NASHVILLE, Tenn. (AP/NewsChannel5)- Gov. Bill Haslam told participants of a school safety summit that the state is committed to doing what it can to provide better security at Tennessee schools.
The event on Tuesday was organized to discuss current safety resources and practices, as well as hear from leading state and national experts on safety, law enforcement and mental health. They highlighted lessons learned from previous incidents and shared what's working in other districts nationally.
"Anybody going to the upper floors should be given a color coded pass. First floor is blue, second floor is red, third floor is yellow," safety expert Gregory Thomas said. "If you're on the third floor and you see a blue pass you stop them and say how may I help you."
During his State of the State address to lawmakers the night before, Haslam proposed $34 million in his budget to address capital needs that can be used for increased security measures in the aftermath of last month's massacre at an elementary school in Newtown, Conn. where a gunman killed 20 children and 6 adults.
"To hear the state say we are going to supply some money to help is a really big deal," Metro Schools Chief Operating Officer Fred Carr said.

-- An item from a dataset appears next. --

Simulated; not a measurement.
{"formula": "Cs2KSbCl6", "space_group": "P2_1/c", "property": "orbital make-up of the electronic states", "method": {"name": "r²SCAN+rVV10, with Löwdin's projections of the states", "program": "our DFT code", "known_error": "In our tests on 61 crystals, our DFT code and VASP agreed within 0.05 eV on a centre and 1 point on a share nine times in ten, but another choice of orbitals often changes a share by 10 to 60% of itself, and typically moves a centre by 0.1 eV, or by 0.3 for an early metal's d and 0.7 for a metal's p."}, "notes": ["Our DFT code projects the states on free atoms' orbitals, made orthogonal by Löwdin's method, and our own script averages over energy, so counts and shares are approximate.", "A shell's centre is the mean energy of the middle 80% of its filled states, over all its element's atoms, and its marks are the means around their 10% and 90% points. Its count includes its share of the bonds, so a formally empty shell has one too.", "Energies are from the valence-band top, and states are counted down to −17 eV. A shell may have gaps between its marks, so its centre is a mean and needn't be a level. Weight in a distant band can pull a mark far out, and the centre too.", "The shares of the highest filled and the lowest empty state are means over any states that are degenerate with them. Those within 0.3 eV can differ, since a flatter band nearby can outweigh that state.", "The rest of the states lies in shells that aren't named, such as most elements' outer s, or in no orbital, as between the atoms. Most metals' empty p shells aren't projected on, so their neighbours' counts and shares take in part of that weight.", "The empty d shell of Cs isn't projected on, so the other atoms' shares take in part of that weight.", "These states are calculated without spin–orbit coupling, which would split Cs 5p and Sb 5p.", "The remaining notes are on the crystal's structure and ground state.", "The gap of a halide in r²SCAN+rVV10 is typically 25 to 35% too narrow, by our tests.", "With spin–orbit coupling a gap in r²SCAN+rVV10 is usually too narrow, so it needn't be nearer the real one than the gap without."], "structure": {"cell": {"a": 7.681, "b": 7.917, "c": 13.543, "beta": 124.64}, "sites": [["Cs", "4e", 0.2652, 0.0524, 0.7508], ["K", "2a", 0, 0, 0], ["Sb", "2d", 0.5, 0, 0.5], ["Cl", "4e", 0.2067, 0.005, 0.2655], ["Cl", "4e", 0.2488, 0.6875, 0.0314], ["Cl", "4e", 0.3441, 0.2205, 0.0298]], "relaxed_in": "r²SCAN+rVV10", "starting_structure": "a calculated one from the Alexandria database"}, "values": {"filled_shells": {"Cs 5p": {"electrons_per_atom": 6.0, "centre_eV": -7.02, "lower_mark_eV": -7.1, "upper_mark_eV": -7.0}, "K 3p": {"electrons_per_atom": 6.0, "centre_eV": -12.16, "lower_mark_eV": -12.2, "upper_mark_eV": -12.1}, "Sb 5s": {"electrons_per_atom": 2.0, "centre_eV": -6.86, "lower_mark_eV": -11.8, "upper_mark_eV": -0.1}, "Sb 5p": {"electrons_per_atom": 1.9, "centre_eV": null, "lower_mark_eV": null, "upper_mark_eV": -3.8}, "Cl 3p": {"electrons_per_atom": 5.6, "centre_eV": -2.1, "lower_mark_eV": -3.7, "upper_mark_eV": -1.3}}, "shares_within_0.3_eV_of_the_valence_band_top_percent": {"Cl 3p": 73, "Sb 5s": 24, "the rest": 3}, "shares_within_0.3_eV_of_the_conduction_band_bottom_percent": {"Sb 5p": 58, "Cl 3p": 22, "the rest": 20}, "shares_of_the_highest_filled_state_percent": {"Cl 3p": 73, "Sb 5s": 24, "the rest": 2}, "shares_of_the_lowest_empty_state_percent": {"Sb 5p": 57, "Cl 3p": 18, "the rest": 25}}, "ground_state": {"method": "r²SCAN+rVV10", "program": "our DFT code", "energy_above_hull_meV_per_atom": 14, "magnetic_order": "none"}, "notes_on_the_results": {"notes": ["Part of Sb 5p lies far down, among the s bands, which pull its lower mark down to −14.5 eV, and can pull its centre too, which comes out at −5.21 eV, so neither is given as a value.", "The highest energy at which Cs 5p holds most of the states is −6.92 eV, and the next band begins 2.80 eV above that. The highest energy at which K 3p holds most of the states is −12.12 eV, and the next band begins 3.70 eV above that."]}, "run_times": {"this_property": ["Our DFT code, r²SCAN+rVV10 single point with density of states (20 atoms, 48 k-points, 280-point k-mesh for the density of states): 90 s on 16 vCPUs (Intel Xeon)."]}}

The Republican governor told officials from state agencies and representatives from school districts across the state that he hopes the summit will provide "practical things that we can do."
Education Commissioner Kevin Huffman said he does not plan on implementing a basic set of security guidelines for districts to follow.
"Every local school and every local community has different needs. I think local law enforcement agencies have different realities as well," Huffman told reporters. "So oversight has to be driven at the local level."